Open the front door. Strangely there is no barking which is unusual, normally both dogs go crazy. Look into the living room and down towards the kitchen to see Flicks pig-like hind quarters wobble round a corner. Then the carnage that is the front room hits me! In the 15 minutes we have been gone Flick has decided that she wants to get into the changing bag , where completely forgotten is an unopened dairylea dunker, or should I say there was! There is now a pristine clean empty dairylea dunker package on the couch, whilst the floor has fallen victim to what was probably only 3 tissues but at this point looks like about 1000…

The entire contents is out of the changing bag and as I begin to clear up the mess I put my hand in something sticky. There it is that moment of complete horror when you realise that the dog has in fact pierced the bonjela teething gel and has eaten half the tube, I whip round to see where she is and if she is ok. At this point Flick is laid on her bed looking at me, slightly quizzically.

img_1628

She knows I am angry but she knows if she stays still I will probably just let it go. I guess she probably would have licked me as an apology but her lips and tongue were numb (bonjela appears to be more effective on numbing dog faces than baby gums…) Having cleared up changing bag carnage, I feed the kids, deal with a huge eight legged creature who had to meet a watery end down the plug hole (I have a poo eating sausage dog to contend with I don’t have time or braveness to handle humane removal of hairy spiders as well). We all have a lovely bath time and head up stairs for a story.

About 10 mins later I send Pie down to grab the potty in case he needs the loo in the night. Cue an almighty scream followed by ‘MUM there is POO EVERYWHERE’. Oh no, damn damn damn, in my haste to get the kids to bed I have left Puddings disgusting post immunisation nappy folded on the top of the bathroom bin ready to take straight outside.

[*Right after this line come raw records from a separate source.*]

Crystal & Symmetry & Case & Method & Remark & Result \\
\hline
the reaction RhF4* → RhF3* + F* on Al/Rh-terminated RhAl(110) & - & - & optB88-vdW//rev-vdW-DF2 & the same calculation in rev-vdW-DF2 missed its lab check; further bonds break past the saddle; the top lies below the separated reactants or products & activation barrier from the adsorbed reactant 0.39 eV \\
reaction Ru(Me-amd)2(CO)2(g) + Si2H6(g) → Ru(s) + 2 SiH3N(C(CH3)(NCH3))(CH3)(g) + 2 CO(g) & - & Me-amd: N,N'-dimethylacetamidinate & r2SCAN+rVV10//rev-vdW-DF2 & this method missed its lab check, putting depositions too far uphill & electronic reaction energy 0.84 eV; reaction free energy with each gas at 1 bar (200 °C) -0.62 eV; reaction free energy with each gas at 1 bar (300 °C) -0.91 eV; reaction free energy with each gas at 1 bar (400 °C) -1.19 eV \\
SnF3(OH) → SnF2(OH) + F (gas phase) & - & - & r2SCAN-D4//ωB97X-D3(BJ) & not checked against measurements & bond dissociation energy at 0 K 4.53 eV \\
gas-phase electron-impact dissociative ionization RuF(CO)4 + e⁻ → F⁺ + Ru(CO)4 + 2e⁻ & - & - & B2GP-PLYP-D3(BJ)//ωB97X-D3(BJ) & not checked against measurements & thermochemical threshold energy at 0 K 20.57 eV \\
wurtzite-phase GaN (0001) layer between two grounded Ta-terminated TaN (111) contacts & - & 8 cation planes thick, rock-salt TaN strained to fit the film, single domain, planes counted from the interface that the polarization points away from & r2SCAN+rVV10 & not checked against measurements; an interface reacted & density of states at the Fermi level in cation plane 7 0.050 per eV per cation; density of states at the Fermi level in cation plane 8 0.15 per eV per cation \\
SnH2(OH2) → SnH(OH2) + H (gas phase) & - & - & CCSD(T)//ωB97X-D3(BJ) & not checked against measurements & bond dissociation energy at 0 K 2.75 eV \\
SiF3N(CH3)2* → SiF2N(CH3)2* + F* on the Si-terminated Mo3Si(110) surface & - & - & harmonic transition-state theory on RPBE//rev-vdW-DF2 & the barrier may be too low, as DFT didn't follow the whole path; DFT didn't follow the whole path & log10 of the backward rate constant in s⁻¹ (300 °C, per site at unit coverages) -0.6; log10 of the reaction probability per collision from the gas (300 °C) -17.0 \\
alpha-quartz SiO2 & P3221 & P on Si's site next to interstitial O, charge 0, spin 1/2, about C2 symmetry, nucleus: Si with 4 O at 1.61 to 1.62 Å, 3.2 Å from the atom with the most spin, mean of 2 alike & PBEsol on HSE06 geometries & - & net spin on the atom (in its Voronoi cell) 0.001 electrons \\
ordered Hf0.5Zr0.5O2 & No. 7 & F substitutional on O (F_O), polar orthorhombic phase, Hf and Zr in alternate (001) planes, charge 0, spin 1/2, on the O site with 1 Hf and 2 Zr at a mean 2.11 Å, about C1 symmetry, nucleus: Zr with 7 O at 2.07 to 2.22 Å, 3.33 Å from the atom with the most spin & r2SCAN on HSE06 geometries & - & net spin on the atom (in its Voronoi cell) 0.107 electrons \\
a-InGaZnO (In:Ga:Zn = 10:1:1) & - & In atom (bonded to 6 O; 2.57 Å from the defect) at interstitial H (charge -1; as H on metal; nearest metals In at 1.9 Å, In at 2.2 Å, In at 2.6 Å, In at 3.2 Å and In at 3.3 Å) & r²SCAN & such values missed their lab check, which had only other elements; a learned potential made the glass; usually not the lowest form at this charge & quadrupole coupling C_Q of ¹¹⁵In 123 MHz; field-gradient asymmetry η 0.81 \\
thermal ALD of Mo on Mo(110) using MoCl4 and H2 & - & doses: 10 Pa for 2 s then 100 Pa for 10 s, with 5 s purges & a mean-field microkinetic model on optB88-vdW//rev-vdW-DF2 (worse than guessing on published processes) & this model missed its lab check; self-limited growth & net Mo growth per cycle (400 °C) 0.52 atoms/nm² \\
a single Nb adatom on monolayer MoS2 & - & - & rev-vdW-DF2 & the same calculation in r2SCAN+rVV10 missed its lab check on metal adatoms & adsorption energy from the free atom (negative if bound) -2.948 eV \\
rock-salt MgO with 5 Be for Mg in 16 formula units & - & one quasi-random cell, stress-free, space group P1, pseudocubic axes a ≤ b ≤ c & GGA-PBEsol & not checked against measurements; includes local shifts around the defects & mean polar displacement of Mg along a 0.029 Å; mean polar displacement of Mg along b 0.006 Å; mean polar displacement of Mg along c 0.156 Å; ionic polarization from formal charges 58.4 μC/cm² \\
gaseous YCl2(SH) & - & name: dichloro(sulfanyl)yttrium & ωB97M-V//ωB97X-D3(BJ) & - & Y 5s share of the extra electron's orbital in the relaxed anion 42 %; Y 4d share of the extra electron's orbital in the relaxed anion 35 %; share of the extra electron's orbital in the relaxed anion that lies outside the free atoms' occupied shells 20 %; root-mean-square radius of the extra electron's orbital in the relaxed anion 2.1 Å \\
β-Ga2O3 (C2/m) containing Zr_Ga defects at 9.5×10²⁰ cm⁻³ (2.5% of all Ga sites) & - & periodic neutral impurity centers, 6 O in the first coordination shell, pristine r2SCAN lattice vectors, non-SOC calculation & LAK on r2SCAN geometries & not checked against measurements & dopant scattering potential for electrons (rms matrix element times cell volume, between states 0.67 Å⁻¹ apart and 1.19 eV from the band edge) 17 eV Å³ \\
the gas-phase ion-pair formation e⁻ + AsH2(iPr) → AsH(iPr)⁺ (rearranged) + H⁻ + e⁻ & - & - & CCSD(T)//ωB97X-D3(BJ) & not checked against measurements & thermochemical threshold energy at 0 K 10.21 eV \\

Except now it isn’t on the bin, no no, its strewn all. over. the. house. Those who have never had a nappy shredded may not realise that a wet nappy is full of gel beads that are quite slimey and on top of this is a layer of loose evil smelling poop. I put the kids to bed, the damage is done now after all! As i come down the stairs an awful smell hits my nostrils, I walk through the dining room, stepping over some poo covered wipes, Toby is on his bed shaking and looking thoroughly disgusted (Toby hates poo, he is more of a sick kinda guy).

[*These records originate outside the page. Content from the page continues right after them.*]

Simulation summary

Task: estimate the DFT (r2SCAN) result for Pb_In (site 1 of 2) in triclinic ClCuIn2Se3 (P1, No. 1) (1 of 10 replaced).
Answer: lattice constant a 5.769 Å, lattice constant b 5.891 Å, lattice constant c 7.084 Å, mean distance from the doped site to its 4 nearest neighbours 2.851 Å and change in volume per atom 1.208 %

Q: What does DFT (r2SCAN) give for Hg_Al (3-fold site) in tetragonal Al5LaRh (P4/mmm, No. 123) (1 of 20 replaced)?
A: The lattice constant a is 4.380 Å, the lattice constant c is 7.152 Å, the mean distance from the doped site to its 3 nearest neighbours is 2.759 Å and the change in volume per atom is 1.479 %.

Q: What does DFT (r2SCAN) give for Pb_Cr (4-fold site) in cubic C6Cr23 (Fm-3m, No. 225) (1 of 23 replaced)?
A: The lattice constant a is 10.59 Å, the mean distance from the doped site to its 4 nearest neighbours is 2.708 Å and the change in volume per atom is 3.156 %.

Q: What does DFT (r2SCAN) give for P_As in Th3P4-type As4Pa3 (1 of 16 replaced)?
A: The lattice constant a is 8.546 Å, the mean distance from the doped site to its 9 nearest neighbours is 3.017 Å and the change in volume per atom is -0.571 %.

Task: estimate the r²SCAN+D3(BJ) result for 1T-NbS2 (P-3m1).
Answer: lattice constant a 3.370 Å and lattice constant c 5.883 Å
In the lab, NbS2 (P-3m1) shows a = 3.42, c = 5.938 Å (film, 293 K, synchrotron powder XRD).

Task: estimate the DFT (r2SCAN) result for AuIn2Sn2Sb (R-3m).
Answer: lattice constant a 5.426 Å, lattice constant c 18.16 Å, density 8.456 g/cm³, mean distance to the nearest neighbour 2.889 Å and shortest distance between two atoms 2.711 Å

Q: What does hybrid DFT (HSE06) give for S_O (site 3 of 8) in triclinic BiO4Ta (P-1, No. 2) (1 of 16 replaced)?
A: The lattice constant a is 5.696 Å, the lattice constant b is 7.897 Å, the lattice constant c is 7.743 Å, the mean distance from the doped site to its 2 nearest neighbours is 2.459 Å and the change in volume per atom is 4.054 %.

Task: estimate the DFT (PBEsol) result for Sc_Sr in cubic perovskite O3SiSr (1 of 8 replaced).
Answer: lattice constant a 3.655 Å, mean distance from the doped site to its 12 nearest neighbours 2.545 Å and change in volume per atom 0.235 %

Q: What does DFT (r2SCAN) give for As_Se in a sheet of GaSe (1 of 18 replaced)?
A: The lattice constant a is 3.785 Å, the height between the outermost atoms is 4.758 Å, the mean distance from the doped site to its 3 nearest neighbours is 2.405 Å and the change in area per atom is 0.866 %.

Q: What does DFT (r2SCAN) give for Sb_Al in tetragonal Al (I4/mmm, No. 139) (1 of 36 replaced)?
A: The lattice constant a is 2.846 Å, the lattice constant c is 4.012 Å, the mean distance from the doped site to its 12 nearest neighbours is 2.930 Å and the change in volume per atom is 2.097 %.

Task: estimate the DFT (r2SCAN) result for trigonal CaCu2Ge2Sc (P-3m1, No. 164).
Answer: lattice constant a 4.213 Å, lattice constant c 7.097 Å, density 5.439 g/cm³, mean distance to the nearest neighbour 2.618 Å and shortest distance between two atoms 2.438 Å

Q: What does DFT (r2SCAN) give for As substituting for Si in Ca2Pd3Si (R-3m) (1 in 4)?
A: The lattice constant a is 5.590 Å, the lattice constant c is 12.20 Å, the mean distance from the doped site to its 6 nearest neighbours is 2.708 Å and the change in volume per atom is 0.889 %.

Q: What does DFT (r2SCAN) give for Sn_In (site 1 of 4) in triclinic ordered In0.5Ga0.5P0.25As0.75 (P1, No. 1) (1 of 8 replaced)?
A: The lattice constant a is 4.138 Å, the lattice constant b is 7.221 Å, the lattice constant c is 13.64 Å, the mean distance from the doped site to its 4 nearest neighbours is 2.640 Å and the change in volume per atom is 1.042 %.

Q: What does DFT (r2SCAN) give for orthorhombic Cd3Se2Te (Imm2, No. 44)?
A: The lattice constant a is 4.441 Å, the lattice constant b is 13.32 Å and the lattice constant c is 6.260 Å.

Q: What does DFT (r2SCAN) give for cubic LaNi4Sc (F-43m, No. 216)?
A: The lattice constant a is 7.090 Å.

Task: estimate the DFT (r2SCAN) result for orthorhombic AgCu3Ru2 (Amm2, No. 38).
Answer: lattice constant a 4.453 Å, lattice constant b 2.514 Å, lattice constant c 14.35 Å, density 10.35 g/cm³, mean distance to the nearest neighbour 2.514 Å and shortest distance between two atoms 2.514 Å

Task: estimate the DFT (r2SCAN) result for tetragonal GePd9Zr2 (P4/mmm, No. 123).
Answer: lattice constant a 3.973 Å and lattice constant c 11.85 Å

Q: What does DFT (r2SCAN) give for Ge substituting for As (next to 4 Al) in GaAl3PAs3 (Amm2) (1 in 18)?
A: The lattice constant a is 3.979 Å, the lattice constant b is 7.976 Å, the lattice constant c is 11.23 Å, the mean distance from the doped site to its 4 nearest neighbours is 2.432 Å and the change in volume per atom is 0.232 %.

Task: estimate the DFT (r2SCAN) result for Au_Pd (6-fold site) in trigonal AlLuPd (P31m, No. 157) (1 of 9 replaced).
Answer: lattice constant a 6.944 Å, lattice constant c 4.093 Å, mean distance from the doped site to its 6 nearest neighbours 2.667 Å and change in volume per atom 0.483 %

Task: estimate the DFT (r2SCAN) result for In_Ag (10-fold site) in monoclinic Ag3Te2 (P2, No. 3) (1 of 18 replaced).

Flick is nowhere to be seen, but as I head for the source of the awful stench now leaking round my house I can see her in the bathroom. She doesn’t hear me coming, she has her head down snaffling chunks of poo and licking baby wipes clean, as if the smell is not bad enough to witness that was really the final straw – she was banished to the garden whilst clean up was undertaken…

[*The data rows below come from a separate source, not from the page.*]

Calculated properties

Compound & Symmetry & Theory & Remark & Result & measured \\
\hline
P6422 TaSi2(10-10) on F-43m ZnS(110) & - & r²SCAN+rVV10 & - & minimum interfacial distance 2.36 Å; potential step due to the interface dipole -0.983 eV & - \\
tetragonal PbClF(001)/cubic PbS(100) stack & - & r²SCAN+rVV10 & - & ideal work of separation (W$_{sep}$) 0.454 J/m2; minimum interfacial distance 2.96 Å; potential step due to the interface dipole 0.444 eV & - \\
hexagonal zirconium(II) oxide & P-62m & r2SCAN & - & shear modulus of elasticity 127 GPa; Young's modulus 317 GPa & - \\
Fm-3m Pd(100) on Fd-3m Si(100) & - & r²SCAN+rVV10 & - & minimum interfacial distance 2.36 Å; potential step due to the interface dipole 0.0141 eV & - \\
film of tetragonal RbAlF$_{4}$(001) on orthorhombic GeAsSe(001) & - & r²SCAN+rVV10 with HSE06 band edges & - & VBO (RbAlF$_{4}$ relative to GeAsSe) -1.45 eV; CBO (RbAlF$_{4}$ relative to GeAsSe) 5.94 eV & - \\
cubic KF(100)/orthorhombic LaBO$_{3}$(101) stack & - & r²SCAN+rVV10 & - & ideal work of separation (W$_{sep}$) 0.749 J/m2; minimum interfacial distance 2.44 Å; potential step due to the interface dipole -1.18 eV & - \\
tetragonal TeO$_{2}$(110)/cubic CaF$_{2}$(111) stack & - & r²SCAN+rVV10 & - & ideal work of separation (W$_{sep}$) 0.351 J/m2; minimum interfacial distance 2.41 Å; potential step due to the interface dipole -0.700 eV & - \\
P63/mmc Ho(0001) on Fm-3m BaSe(100) & - & r²SCAN+rVV10 & - & minimum interfacial distance 2.89 Å; potential step due to the interface dipole 1.23 eV & - \\
orthorhombic BeZnGa$_{4}$SnGeP$_{8}$ & Pmn2$_{1}$ & r2SCAN & - & atomic volume 20.1 Å³/atom & - \\
cubic Ba$_{2}$PbTiO$_{6}$ & Fm-3m & HSE06 & - & calculated E$_{gap}$ 2.95 eV & - \\
rhombohedral yttrium orthoscandate & R3c & DD-RSH-CAM with spin-orbit coupling & - & calculated E$_{g}$^dir − E$_{g}$ (DD-RSH-CAM) 0.00 eV & - \\
Fm-3m CaS(100) on C2/m As2Te3(100) & - & r²SCAN+rVV10 & - & ideal work of separation (W$_{sep}$) 0.268 J/m2; minimum interfacial distance 3.18 Å; potential step due to the interface dipole -0.105 eV & - \\
Pm-3m VRh3(110) on F-43m ZnS(110) & - & r²SCAN+rVV10 & - & minimum interfacial distance 2.35 Å; potential step due to the interface dipole -0.799 eV & - \\
Pna21 ZnCl2(010) on Fm-3m KCl(100) & - & r²SCAN+rVV10 & - & ideal work of separation (W$_{sep}$) 0.405 J/m2; minimum interfacial distance 2.40 Å; potential step due to the interface dipole 2.71 eV & - \\
film of cubic Li$_{2}$Te(110) on cubic Li$_{2}$S(110), fit 4 & - & r²SCAN+rVV10 with HSE06 band edges & - & VBO (Li$_{2}$Te relative to Li$_{2}$S) 0.902 eV; CBO (Li$_{2}$Te relative to Li$_{2}$S) -0.503 eV & - \\
tetragonal In(001)/4H SiC(11-20) stack & - & r²SCAN+rVV10 & - & minimum interfacial distance 2.24 Å; potential step due to the interface dipole -0.913 eV & - \\
Sb(0001) on β-gallia-type Ga$_{2}$O$_{3}$(100) & - & r²SCAN+rVV10 with HSE06 band edges & - & n-type Schottky barrier 0.707 eV & - \\
rhombohedral Sc$_{2}$B$_{2}$O & R-3m & r2SCAN & - & calculated E$_{gap}$ 0.00 eV & - \\
alpha-tungsten monoboride & I4$_{1}$/amd & r2SCAN & - & compression modulus 362 GPa & bulk modulus = 381 GPa (powder, radial X-ray diffraction in a diamond anvil cell to 36 GPa) \\
cubic Ca(100)/cubic ScPt$_{3}$(100) stack & - & r²SCAN+rVV10 & - & ideal work of separation (W$_{sep}$) 3.25 J/m2; minimum interfacial distance 2.86 Å; interfacial contact potential -2.42 eV & - \\
P63/mmc Ta2GaC(0001) on P42/mnm MgF2(101) & - & r²SCAN+rVV10 with HSE06 band edges & this method failed a lab check: a barrier's change between two metals on one substrate & n-type Schottky barrier 3.09 eV; p-type Schottky barrier 6.54 eV & - \\
film of hexagonal CdS(10-10) on monoclinic HfO$_{2}$(11-1) & - & r²SCAN+rVV10 with HSE06 band edges & - & VBO (CdS relative to HfO$_{2}$) 1.89 eV; CBO (CdS relative to HfO$_{2}$) -1.59 eV & - \\
ScTi3V4W4B8C4 & Pmm2 & r2SCAN & - & ΔH$_{f}$ -0.75 eV/atom & - \\
Sb2Te3 on MoS2 & - & r²SCAN+rVV10 with HSE06 band edges & this method failed a lab check: barrier for holes & VBO (MoS$_{2}$ relative to Sb$_{2}$Te$_{3}$) -0.976 eV & - \\
cubic BAs(110) covered by cubic VH$_{2}$(110) & - & r²SCAN+rVV10 with HSE06 band edges & this method failed a lab check: a barrier's change between two metals on one substrate & n-type Schottky barrier 1.37 eV; p-type Schottky barrier 0.383 eV & - \\
I4/mmm In(101) on P63/mmc InGaO3(0001) & - & r²SCAN+rVV10 with HSE06 band edges & this method failed a lab check: a barrier's change between two metals on one substrate & n-type Schottky barrier 0.511 eV; p-type Schottky barrier 2.79 eV & - \\
WS2 on WSe2 & - & r²SCAN+rVV10 with HSE06 band edges & this method failed a lab check: barrier for holes & VBO (WSe$_{2}$ relative to WS$_{2}$) 0.603 eV & - \\
orthorhombic beryllium silicon nitride & - & HSE06 & - & calculated E$_{gap}$ 6.50 eV & - \\
monoclinic HfZrO$_{4}$(10-2) [ferroelectric hafnia (210)]/hexagonal ZnO(11-20) stack & - & r²SCAN+rVV10 & - & ideal work of separation (W$_{sep}$) 1.55 J/m2; minimum interfacial distance 1.97 Å; potential step due to the interface dipole 0.336 eV & - \\
tetragonal V$_{3}$B$_{2}$(201)/orthorhombic CaSnO$_{3}$(001) stack & - & r²SCAN+rVV10 & this method failed a lab check: work of separation & ideal work of separation (W$_{sep}$) 3.30 J/m2 & - \\
monoclinic Zn$_{3}$Mo$_{2}$O$_{9}$(10-2) covered by cubic V$_{3}$Sn(100) & - & r²SCAN+rVV10 with HSE06 band edges & this method failed a lab check: a barrier's change between two metals on one substrate & n-type Schottky barrier 1.11 eV; p-type Schottky barrier 3.29 eV & - \\
HfTa2B2 & P4/mbm & r2SCAN & - & mass density 14.28 g/cm^3; energy relative to competing phases 130 meV per atom; cohesion energy 7.51 eV/atom; density of states at the Fermi level 0.47 per eV per atom & - \\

You would think I would have  learnt my lesson with Flick. Like I said she is a self confessed-pooaholic. I should have realised from when I first started potty training Pie and she stole the poo out of the potty before I could tell him what a great job he had done (I swear that is why we are still fighting the potty training!), that she was an addict. That all temptation needed to be removed… But alas she still lulls me into thinking she will be ok, its those eyes, I just can’t resist them. She is the naughtiest, most disgusting, poo eating dastardly dachshund that has ever lived, but by god she makes me laugh and I wouldn’t really have her any other way!